LOS ANGELES (Hollywood Reporter) - When Sonic Youth began its encore Thursday at the Wiltern LG with the eloquent, longish "Turquoise Boy," it was the set's sixth consecutive song from the band's new album. And the fans who had been yelling for oldies all night were practically begging.
Some audibly groused. Others split. But all was made right with the opening chimes of "Teen Age Riot," from the landmark 1988 album "Daydream Nation." The onstage ruckus devolved into precision chaos as Lee Ranaldo ran a bow across his guitar during a four-piece feedback fest that ended with Ranaldo and Thurston Moore crossing their guitars overhead and mashing the strings together.
It was the showiest display -- aside from Kim Gordon's uninhibited free-form dancing -- of a 95-minute set that saw the New York postpunk faves focused squarely on the present. The band played all but one of the dozen songs on its three-month-old album "Rather Ripped" (Geffen). And while those who only came to hear nuggets from Sonic Youth's 25-year career might have been mildly miffed, anyone who actually listened to the new material had to admit one thing: It's good.


The band is back down to a quartet with the departure of Jim O'Rourke after two albums. With the classic lineup of Moore, Ranaldo, Gordon and drummer Steve Shelley intact (augmented by Pavement bassist Mark Ibold on the tour), Sonic Youth has produced a gem of a 15th album. Among the high points of the record and show were the skewed tunefulness of "Incinerate" with its harsh imagery ("You doused my soul with gasoline/You flicked a match into my brain") and "What a Waste," a Gordon-sung bounce-along that evoked the Noo Yawk sound of "Dreaming"-era Blondie.

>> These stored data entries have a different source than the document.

Relaxed structures: Fe3Mn2Pt4Ni3

In Fe3Mn2Pt4Ni3, every Ni atom was replaced by Cu, Ag or Au. Each began in the structure of Fe3Mn2Pt4Ni3, and the atoms and the lattice relaxed within its symmetry.

Fe3Mn2Pt4Ni3 (P2/m), spin-polarized, relaxed in PBEsol (doubtful):
{"group": "P2/m", "cell": {"a": 5.202, "b": 3.725, "c": 8.246, "beta": 108.11}, "sites": [["Fe", "1a", 0, 0, 0], ["Fe", "2m", 0.3432, 0, 0.665], ["Mn", "2n", 0.1657, 0.5, 0.8441], ["Ni", "1f", 0, 0.5, 0.5], ["Ni", "2n", 0.333, 0.5, 0.1651], ["Pt", "1d", 0.5, 0, 0], ["Pt", "1h", 0.5, 0.5, 0.5], ["Pt", "2m", 0.1443, 0, 0.3255]]}

Fe3Mn2Pt4Au3 (P2/m), held on the lattice of Fe3Mn2Pt4Ni3, spin-polarized, relaxed in PBEsol:
{"group": "P2/m", "cell": {"a": 5.202, "b": 3.725, "c": 8.246, "beta": 108.11}, "sites": [["Au", "1f", 0, 0.5, 0.5], ["Au", "2n", 0.3265, 0.5, 0.1611], ["Fe", "1a", 0, 0, 0], ["Fe", "2m", 0.3419, 0, 0.6673], ["Mn", "2n", 0.1709, 0.5, 0.8353], ["Pt", "1d", 0.5, 0, 0], ["Pt", "1h", 0.5, 0.5, 0.5], ["Pt", "2m", 0.1456, 0, 0.3235]]}
Relaxed structures: Sr2HfTiO6

In Sr2HfTiO6 at 12 GPa, every Hf atom was replaced by Zr, Nb or Sn. Each began in the structure of Sr2HfTiO6, and the atoms and the lattice relaxed at 12 GPa within its symmetry.

Sr2ZrTiO6 (P4/mmm), at 12 GPa, relaxed in PBEsol (VASP):
{"group": "P4/mmm", "cell": {"a": 5.552, "c": 3.959}, "sites": [["O", "1a", 0, 0, 0], ["O", "1c", 0.5, 0.5, 0], ["O", "4k", 0.2419, 0.2419, 0.5], ["Sr", "2f", 0, 0.5, 0], ["Ti", "1b", 0, 0, 0.5], ["Zr", "1d", 0.5, 0.5, 0.5]]}

Sr2NbTiO6 (P4/mmm), at 12 GPa, relaxed in PBEsol (VASP):
{"group": "P4/mmm", "cell": {"a": 5.486, "c": 3.896}, "sites": [["Nb", "1d", 0.5, 0.5, 0.5], ["O", "1a", 0, 0, 0], ["O", "1c", 0.5, 0.5, 0], ["O", "4k", 0.2481, 0.2481, 0.5], ["Sr", "2f", 0, 0.5, 0], ["Ti", "1b", 0, 0, 0.5]]}

Sr2SnTiO6 (P4/mmm), at 12 GPa, relaxed in PBEsol (VASP):
{"group": "P4/mmm", "cell": {"a": 5.51, "c": 3.911}, "sites": [["O", "1a", 0, 0, 0], ["O", "1c", 0.5, 0.5, 0], ["O", "4k", 0.2437, 0.2437, 0.5], ["Sn", "1d", 0.5, 0.5, 0.5], ["Sr", "2f", 0, 0.5, 0], ["Ti", "1b", 0, 0, 0.5]]}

And the new ones kept comin': "Jams Run Free" was spiked with mini-riffs and a breathy Gordon vocal; "Pink Steam" rose from an almost swampy opening to a long instrumental bang; "The Neutral" had a tweaked sweetness; and the hypnotic, dirge-paced "Or" featured Ranaldo tossing in "The End"-like guitar fills.
But amid all the frequent guitar changes and onstage tunings, one new song stood out most. Moore's near-yelping, half-cracking vocal lent a discomforting immediacy to "Do You Believe in the Rapture?" The performance built from an appropriate doomsday intro to a ticking-clock guitar recessional. If this is any indication, the rapture will be beautiful.
The catalog-starved fans did get a few chances to cheer, with the Ranaldo-fronted "Eric's Trip," the shrieking show-closer "Shaking Hell" and a couple others, but this night was about now. And now, as then, Sonic Youth is a live beast. And it showed no hint of laurel-resting.